→ About this task:
Print the data below exactly as it appears.

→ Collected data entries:
Relaxed structures from a DFT study of Mg on Ti's site in BaTiO3 (P4mm)

They can include metastable forms and reference structures, such as a clean host or a free molecule. Learned potentials proposed many of the starting structures, and made any amorphous part.

A periodic cell (Ba12MgO36Ti11, charge -2), relaxed in r2SCAN:
60
Lattice="-3.972 -7.944 -4.1134 3.972 -7.944 4.1134 -7.944 3.972 4.1134" pbc="T T T"
Ti -5.912 -5.955 -2.144
O -1.98 -11.95 -1.998
O -3.958 -9.955 -2.01
O -1.984 -8.04 -2.02
O -5.968 -7.939 -1.999
O -7.977 -5.952 -2.001
O -4.063 -5.953 -2.016
Ba -3.973 -7.952 -0.027
Ba -7.978 -3.961 -0.012
Ba -3.956 -3.972 -0.029
O -2.003 -13.896 0.107
O -5.948 -9.926 0.063
O -1.965 -9.939 0.108
O -9.934 -5.981 0.095
O -1.989 -5.964 0.134
O -5.965 -5.941 0.107
O -5.941 -1.991 0.091
O -1.979 -1.978 0.136
Ti -1.996 -9.931 1.967
Ti -5.968 -5.958 1.965
Ti -1.996 -5.962 1.963
Ti -9.95 -5.922 1.966
Mg -9.931 -1.984 2.049
Ti -6.011 -1.987 1.965
Ti -2.02 -1.985 2.026
O -5.952 -11.927 2.072
O -2 -11.897 2.118
O 1.988 -11.822 2.098
O -7.949 -9.929 2.071
Ti -5.97 -9.932 2.085
O -3.943 -9.922 2.073
O 0.001 -9.91 2.101
O -5.945 -7.921 2.075
O -1.989 -7.946 2.122
O 1.99 -7.91 2.121
O -7.918 -5.977 2.105
O -3.969 -5.965 2.114
O -0.009 -5.962 2.107
O -5.935 -3.975 2.102
O -1.985 -3.989 2.119
O -7.858 -1.994 2.084
O -3.942 -1.994 2.109
O -5.942 -0.004 2.099
O -5.958 -9.929 3.998
Ba -7.938 -11.906 4.101
Ba -7.931 -7.964 4.098
Ba -4.003 -7.962 4.105
Ba 0.015 -7.955 4.093
Ba -7.956 -3.967 4.081
Ba -3.973 -3.961 4.102
Ba -0.002 -3.957 4.094
Ba -7.965 0.002 4.08
Ba -3.972 -0.009 4.097
O -1.986 -5.974 4.22
O -5.96 -5.937 4.213
O -5.965 -1.985 4.214
Ti -5.956 -5.991 6.088
Ti -1.966 -5.96 6.082
Ti -5.967 -1.983 6.079
O -3.962 -5.938 6.219

A periodic cell (Ba12MgO36Ti11), relaxed in r2SCAN:
60
Lattice="-3.972 -7.944 -4.1134 3.972 -7.944 4.1134 -7.944 3.972 4.1134" pbc="T T T"
O -3.677 -5.95 -2.419
Ti -6.089 -5.951 -2.193
O -1.978 -11.939 -2.02
O -3.955 -9.944 -2.033
O -5.898 -7.894 -2.004
O -7.91 -5.935 -2.024
O -1.897 -8.08 -1.925
O -1.899 -3.842 -1.916
Mg -1.791 -5.961 -1.786
Ba -0.065 -11.848 -0.061
O -5.925 -9.919 0.045
Ba -3.931 -7.939 -0.044
Ba -7.982 -3.961 0.012
Ba -3.943 -3.981 -0.033
O -2.019 -13.89 0.081
O -9.919 -5.956 0.068
O -5.875 -5.971 0.067
O -5.921 -2.002 0.096
O -1.998 -1.964 0.114
O -2.031 -9.947 0.175
O -1.988 -5.973 0.181
Ti -6 -9.93 1.84
Ti -5.947 -5.959 1.946
Ti -9.952 -5.913 1.941
O -7.916 -9.93 2.043
Ti -2.018 -9.926 2.013
O -7.872 -5.995 2.047
Ti -1.992 -5.966 2.013
Ti -5.967 -1.99 1.962
Ti -2.01 -1.991 1.951
O -1.941 -11.954 2.143
O -5.94 -11.872 2.133
O -0.005 -9.921 2.101
O -5.931 -8.001 2.127
O 1.99 -7.908 2.098
O -3.958 -5.989 2.131
O -0.008 -5.961 2.107
O -5.907 -3.996 2.08
O -1.982 -3.959 2.116
O -7.801 -1.993 2.085
O -3.922 -1.968 2.11
O -5.92 0.035 2.091
O -4.004 -9.948 2.187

→ Response for this exercise:
Relaxed structures from a DFT study of Mg on Ti's site in BaTiO3 (P4mm)

They can include metastable forms and reference structures, such as a clean host or a free molecule. Learned potentials proposed many of the starting structures, and made any amorphous part.

A periodic cell (Ba12MgO36Ti11, charge -2), relaxed in r2SCAN:
60
Lattice="-3.972 -7.944 -4.1134 3.972 -7.944 4.1134 -7.944 3.972 4.1134" pbc="T T T"
Ti -5.912 -5.955 -2.144
O -1.98 -11.95 -1.998
O -3.958 -9.955 -2.01
O -1.984 -8.04 -2.02
O -5.968 -7.939 -1.999
O -7.977 -5.952 -2.001
O -4.063 -5.953 -2.016
Ba -3.973 -7.952 -0.027
Ba -7.978 -3.961 -0.012
Ba -3.956 -3.972 -0.029
O -2.003 -13.896 0.107
O -5.948 -9.926 0.063
O -1.965 -9.939 0.108
O -9.934 -5.981 0.095
O -1.989 -5.964 0.134
O -5.965 -5.941 0.107
O -5.941 -1.991 0.091
O -1.979 -1.978 0.136
Ti -1.996 -9.931 1.967
Ti -5.968 -5.958 1.965
Ti -1.996 -5.962 1.963
Ti -9.95 -5.922 1.966
Mg -9.931 -1.984 2.049
Ti -6.011 -1.987 1.965
Ti -2.02 -1.985 2.026
O -5.952 -11.927 2.072
O -2 -11.897 2.118
O 1.988 -11.822 2.098
O -7.949 -9.929 2.071
Ti -5.97 -9.932 2.085
O -3.943 -9.922 2.073
O 0.001 -9.91 2.101
O -5.945 -7.921 2.075
O -1.989 -7.946 2.122
O 1.99 -7.91 2.121
O -7.918 -5.977 2.105
O -3.969 -5.965 2.114
O -0.009 -5.962 2.107
O -5.935 -3.975 2.102
O -1.985 -3.989 2.119
O -7.858 -1.994 2.084
O -3.942 -1.994 2.109
O -5.942 -0.004 2.099
O -5.958 -9.929 3.998
Ba -7.938 -11.906 4.101
Ba -7.931 -7.964 4.098
Ba -4.003 -7.962 4.105
Ba 0.015 -7.955 4.093
Ba -7.956 -3.967 4.081
Ba -3.973 -3.961 4.102
Ba -0.002 -3.957 4.094
Ba -7.965 0.002 4.08
Ba -3.972 -0.009 4.097
O -1.986 -5.974 4.22
O -5.96 -5.937 4.213
O -5.965 -1.985 4.214
Ti -5.956 -5.991 6.088
Ti -1.966 -5.96 6.082
Ti -5.967 -1.983 6.079
O -3.962 -5.938 6.219

A periodic cell (Ba12MgO36Ti11), relaxed in r2SCAN:
60
Lattice="-3.972 -7.944 -4.1134 3.972 -7.944 4.1134 -7.944 3.972 4.1134" pbc="T T T"
O -3.677 -5.95 -2.419
Ti -6.089 -5.951 -2.193
O -1.978 -11.939 -2.02
O -3.955 -9.944 -2.033
O -5.898 -7.894 -2.004
O -7.91 -5.935 -2.024
O -1.897 -8.08 -1.925
O -1.899 -3.842 -1.916
Mg -1.791 -5.961 -1.786
Ba -0.065 -11.848 -0.061
O -5.925 -9.919 0.045
Ba -3.931 -7.939 -0.044
Ba -7.982 -3.961 0.012
Ba -3.943 -3.981 -0.033
O -2.019 -13.89 0.081
O -9.919 -5.956 0.068
O -5.875 -5.971 0.067
O -5.921 -2.002 0.096
O -1.998 -1.964 0.114
O -2.031 -9.947 0.175
O -1.988 -5.973 0.181
Ti -6 -9.93 1.84
Ti -5.947 -5.959 1.946
Ti -9.952 -5.913 1.941
O -7.916 -9.93 2.043
Ti -2.018 -9.926 2.013
O -7.872 -5.995 2.047
Ti -1.992 -5.966 2.013
Ti -5.967 -1.99 1.962
Ti -2.01 -1.991 1.951
O -1.941 -11.954 2.143
O -5.94 -11.872 2.133
O -0.005 -9.921 2.101
O -5.931 -8.001 2.127
O 1.99 -7.908 2.098
O -3.958 -5.989 2.131
O -0.008 -5.961 2.107
O -5.907 -3.996 2.08
O -1.982 -3.959 2.116
O -7.801 -1.993 2.085
O -3.922 -1.968 2.11
O -5.92 0.035 2.091
O -4.004 -9.948 2.187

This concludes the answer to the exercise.